All the while, the trio must evade Jeff Chang’s tight-assed dad (François Chau)
and fight for a hook-up with a perky sorority girl named Nicole (Sarah Wright).
21 and Over, with
its framed narrative and night of drunken debauchery, is basically a revisit to
The Hangover for a younger audience.
Written and directed by Jon Lucas and Scott Moore, the scribes of the original Hangover film, 21 and Over offers more booze-fuelled lunacy and adolescent
hijinks. Part Hangover with a few
borrowings from Weekend at Bernie’s and
American Pie, 21 and Over is a decent escape.
21 and Over is, at
its heart, a simple buddy comedy. As Miller and Casey drag Jeff Chang’s limp
body around the campus, they repair the distance that has grown between them
since the three parted ways after high school. Miller (an arrogant boor) and
Casey (an uptight Momma’s Boy) are an odd-couple, but they are united by
nostalgia and shared experiences. As Nicole notes during one of her barroom
run-ins with the boys, one’s weirdest friends are always one’s oldest friends. Nicole’s
observation has a charming bit of truth: one can have virtually nothing in
common with someone save for the fact you went to the same high school, but
certain friendships last thanks to crazy nights like the misadventures of Jeff
Chang’s birthday.
The college-set binge drinking seems a bit over-exaggerated
compared to my Aberdeen days, but 21 and
Over is well at home with other university coming-of-age tales. It’s
sometimes funny, in a crass, juvenile way. 21 and Over is at its best when it puts the friends in absurdly
larger-than-life scenarios that test the limits of their friendship, but the
film falls into tasteless aggravation just as often. The highlights of 21 and Over are merely ok and its low-points are roaring thuds.
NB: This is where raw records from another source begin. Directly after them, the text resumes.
Si -3.528 -8.342 -1.2
N -3.878 -6.648 -1.211
N -8.789 -6.451 -1.221
Si -5.497 -6.109 -1.151
Si -2.561 -5.539 -1.187
N -5.512 -4.373 -1.17
Si -6.152 -9.651 0.046
Si -7.935 -7.269 0.015
Si -0.23 -7.312 -0.027
Si -2.275 -2.875 0.006
Bi -3.058 -10.88 0.093
Si -5.196 -3.229 0.052
N -2.782 -8.682 0.237
N -6.299 -6.72 0.244
N -2.668 -4.551 0.23
N -8.743 -7.044 1.543
N -1.054 -6.989 1.519
N -1.653 -2.306 1.537
Si 0.233 -11.69 1.607
N -1.29 -10.965 1.641
N -5.562 -9.026 1.584
Si -10.288 -7.846 1.609
Si -2.561 -7.82 1.643
N -5.006 -4.06 1.555
Si -1.602 -0.555 1.649
Si -5.487 -7.285 1.676
N -3.88 -6.667 1.708
Si -3.54 -4.991 1.676
N -7.761 -4.48 2.464
N 0.033 -4.504 2.493
N -3.823 -11.173 2.823
Si -7.974 -6.164 2.825
Si -0.226 -6.2 2.809
Si -6.194 -3.829 2.776
Si 1.641 -3.829 2.76
Si -9.12 -3.44 2.76
Si -1.296 -3.449 2.816
Si -4.113 -12.856 2.893
Si -2.245 -10.512 2.935
Si -5.19 -10.147 2.886
N -6.341 -11.393 3.02
N 1.315 -6.931 3.049
N -6.323 -6.655 3.043
N -6.541 -2.146 2.992
N -2.642 -8.815 3.066
N -2.599 -4.581 3.053
Si 2.324 -6.197 4.277
N -5.549 -4.373 4.281
N -5.027 -9.288 4.38
N -1.03 -6.379 4.374
Si -7.413 -1.744 4.431
Si -6.446 -12.311 4.487
Si -3.569 -8.386 4.476
N -3.879 -6.686 4.485
Si -5.512 -6.104 4.488
Si -2.575 -5.544 4.532
N -7.713 -8.857 5.159
N -3.794 -2.2 5.236
N 0.029 -8.923 5.346
Si -5.157 -3.214 5.502
Si -6.305 -9.569 5.573
Si -0.203 -7.238 5.64
N -6.558 -11.289 5.846
N 1.48 -6.75 5.79
N -6.452 -2.092 5.782
N -2.593 -8.773 5.851
N -6.353 -6.621 5.881
N -2.731 -4.571 5.906
N -5.064 -3.942 6.988
N -5.564 -9.048 7.106
Si -5.551 -7.327 7.24
N -1.004 -6.987 7.184
Si -2.575 -7.771 7.271
N -3.928 -6.713 7.3
Si -3.814 -4.96 7.588
N -4.925 -4.794 9.116
N -3.823 -6.802 10.092

A periodic cell (BiN48Si35, charge -4, net moment 1 μB), relaxed in HSE06:
84
Lattice="3.8763 -6.7139 5.6197 -7.7525 0 5.6197 -3.8763 -6.7139 -5.6197" pbc="T T T"
N -3.864 -6.719 -3.984
N -2.68 -8.827 -2.645
N -6.341 -6.71 -2.57
N -2.649 -4.581 -2.613
N -5.042 -9.278 -1.289
N -1.033 -6.342 -1.267
N -1.148 -2.661 -1.286
Si -3.516 -8.376 -1.181
N -3.878 -6.661 -1.204
N -8.778 -6.415 -1.23
Si -5.499 -6.13 -1.159
Si -2.566 -5.546 -1.173
N -5.567 -4.398 -1.169
Bi -2.987 -10.988 0.004
Si -6.163 -9.629 0.024
Si -0.23 -7.309 -0.011
Si -7.94 -7.25 0.008
Si -2.294 -2.835 0.017
Si -5.239 -3.265 0.055
N -2.726 -8.658 0.24
N -6.302 -6.719 0.248
N -2.672 -4.545 0.232
N -8.747 -7.03 1.538
N -1.032 -6.984 1.545
Si 0.235 -11.694 1.612
N -5.565 -9.019 1.57
Si -10.299 -7.827 1.599
Si -2.545 -7.813 1.644
N -5.02 -4.073 1.565
N -1.64 -2.365 1.57
N -1.247 -10.919 1.665
Si -5.485 -7.28 1.676
N -3.879 -6.665 1.717
Si -3.537 -4.99 1.676
Si -1.607 -0.621 1.671
N -7.767 -4.477 2.462
N 0.049 -4.51 2.541
N -3.816 -11.159 2.742
Si -7.978 -6.161 2.831
Si -0.194 -6.207 2.84
Si -6.208 -3.821 2.78
Si 1.661 -3.8 2.752
Si -1.292 -3.47 2.846
Si -9.127 -3.437 2.772
Si -4.114 -12.845 2.867
Si -2.242 -10.501 2.923
Si -5.184 -10.143 2.864
N -6.319 -11.396 2.996
N -6.325 -6.655 3.046
N -6.562 -2.137 2.998
N -2.642 -8.806 3.074
N 1.348 -6.905 3.078
N -2.596 -4.602 3.063
N -5.559 -4.367 4.275
N -5.02 -9.302 4.371
N -1.021 -6.404 4.394
Si 2.307 -6.072 4.354
Si -7.448 -1.705 4.428
Si -6.449 -12.293 4.473
Si -3.572 -8.387 4.478
N -3.88 -6.686 4.492
Si -5.513 -6.099 4.496
Si -2.562 -5.556 4.541
N -7.69 -8.844 5.152
N -3.811 -2.18 5.219
N -0.026 -8.983 5.329
Si -5.181 -3.184 5.476
Si -6.294 -9.565 5.58
Si -0.198 -7.3 5.655
N -6.551 -11.284 5.848
N 1.493 -7.019 5.81
N -6.466 -2.061 5.765
N -2.622 -8.792 5.863
N -6.348 -6.617 5.891
N -2.717 -4.554 5.895
N -5.074 -3.917 6.945
N -5.565 -9.039 7.118
N -1.014 -7.009 7.186
Si -2.589 -7.771 7.272
Si -5.546 -7.309 7.269
N -3.922 -6.7 7.288
Si -3.82 -4.933 7.571
N -4.869 -4.768 9.034
N -3.835 -6.762 10.102

A periodic cell (BiN48Si35, charge -5), relaxed in HSE06:
84
Lattice="3.8763 -6.7139 5.6197 -7.7525 0 5.6197 -3.8763 -6.7139 -5.6197" pbc="T T T"
N -3.86 -6.719 -3.99
N -2.667 -8.804 -2.621
N -6.345 -6.695 -2.607
N -2.656 -4.574 -2.629
N -5.038 -9.265 -1.264
N -1.044 -6.319 -1.266
N -1.127 -2.677 -1.305
N -3.889 -6.639 -1.22
N -8.764 -6.399 -1.246
Si -5.504 -6.119 -1.183
Si -2.582 -5.507 -1.156
N -5.601 -4.391 -1.192
Si -3.496 -8.371 -1.143
Bi -2.96 -11.097 -0.063
Si -6.165 -9.621 0.026
Si -0.273 -7.313 -0.008
Si -7.942 -7.244 -0.002
Si -5.272 -3.273 0.047
Si -2.308 -2.659 0.017
N -6.304 -6.711 0.232
N -2.685 -4.476 0.22
N -2.678 -8.523 0.254
N -8.749 -7.024 1.53
Si 0.228 -11.694 1.601
N -1.254 -10.914 1.634
N -5.568 -9 1.568
Si -10.296 -7.834 1.609
N -1.021 -6.951 1.562
N -5.032 -4.066 1.563
N -1.604 -2.402 1.623
Si -2.548 -7.753 1.663
Si -5.483 -7.255 1.667
N -3.892 -6.616 1.745
Si -3.525 -4.946 1.659
Si -1.579 -0.671 1.69
N -7.764 -4.479 2.451
N 0.075 -4.519 2.593
N -3.82 -11.132 2.71
Si -4.116 -12.821 2.834
Si -7.989 -6.155 2.833
Si -6.206 -3.828 2.787
Si -9.127 -3.441 2.767
Si -2.249 -10.476 2.89
Si -5.188 -10.13 2.851
Si -0.175 -6.21 2.852
Si 1.683 -3.79 2.889
Si -1.268 -3.487 2.886
N -6.311 -11.395 2.982
N -6.335 -6.65 3.043
N -6.54 -2.146 2.999
N -2.652 -8.784 3.075
N 1.352 -6.944 3.068
N -2.597 -4.593 3.071
N -5.565 -4.369 4.296
N -5.031 -9.3 4.362
N -1.045 -6.427 4.376
Si 2.32 -6.155 4.363
Si -7.429 -1.734 4.425
Si -6.453 -12.296 4.458
Si -3.583 -8.384 4.48
N -3.893 -6.685 4.501
Si -5.527 -6.103 4.499
Si -2.571 -5.558 4.535
N -7.693 -8.839 5.14
N -3.82 -2.182 5.229
N -0.098 -8.979 5.304
Si -5.18 -3.199 5.52
Si -6.303 -9.567 5.57
Si -0.187 -7.279 5.647
N 1.572 -7.359 5.742
N -6.557 -11.287 5.834
N -6.464 -2.074 5.778
N -2.665 -8.812 5.874
N -6.362 -6.627 5.887
N -2.721 -4.551 5.889
N -5.071 -3.896 7.008
N -5.563 -9.051 7.1
N -1.019 -7.015 7.18
Si -2.591 -7.783 7.268
Si -5.55 -7.322 7.254
N -3.924 -6.711 7.282
Si -3.83 -4.945 7.587
N -4.841 -4.831 9.057
N -3.802 -6.795 10.098

A periodic cell (BiN48Si35, net moment 1 μB), relaxed in HSE06:
84
Lattice="3.8763 -6.7139 5.6197 -7.7525 0 5.6197 -3.8763 -6.7139 -5.6197" pbc="T T T"
N -3.864 -6.71 -3.998
N -2.671 -8.853 -2.622
N -6.333 -6.701 -2.577
N -2.653 -4.553 -2.619
N -1.611 -11.273 -1.443
N -4.993 -9.307 -1.281
N -1.049 -6.353 -1.29
N -1.144 -2.628 -1.283
Si -3.527 -8.316 -1.212
N -3.882 -6.642 -1.21
N -8.787 -6.405 -1.244
Si -2.569 -5.53 -1.192
Si -5.512 -6.128 -1.148
N -5.579 -4.395 -1.144
Si -6.163 -9.576 -0.004
Si -7.968 -7.266 0.015
Si -0.271 -7.23 -0.014
Si -2.279 -2.885 0.005
Si -5.204 -3.253 0.074
Bi -2.95 -10.856 0.228
N -2.65 -8.685 0.182
N -6.315 -6.764 0.225
N -2.665 -4.559 0.224
N -5.528 -9.034 1.542
N -8.77 -7.019 1.536
N -1.034 -6.998 1.527
N -1.662 -2.304 1.531
Si 0.244 -11.694 1.628
Si -10.303 -7.831 1.626
Si -2.55 -7.824 1.637
N -5.006 -4.075 1.578
Si -1.609 -0.57 1.648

It’s too bad that much of
humour relies on racist stereotypes and sexist pranks, since there is plenty of
funny situational humour in 21 and Over.
Film fans who cried chauvinism during Seth MacFarlane’s stint at the Oscars
might best avoid the movie, but those who enjoy lowbrow comedy will guffaw
through the night.
21 and Over opens Friday, March 1st.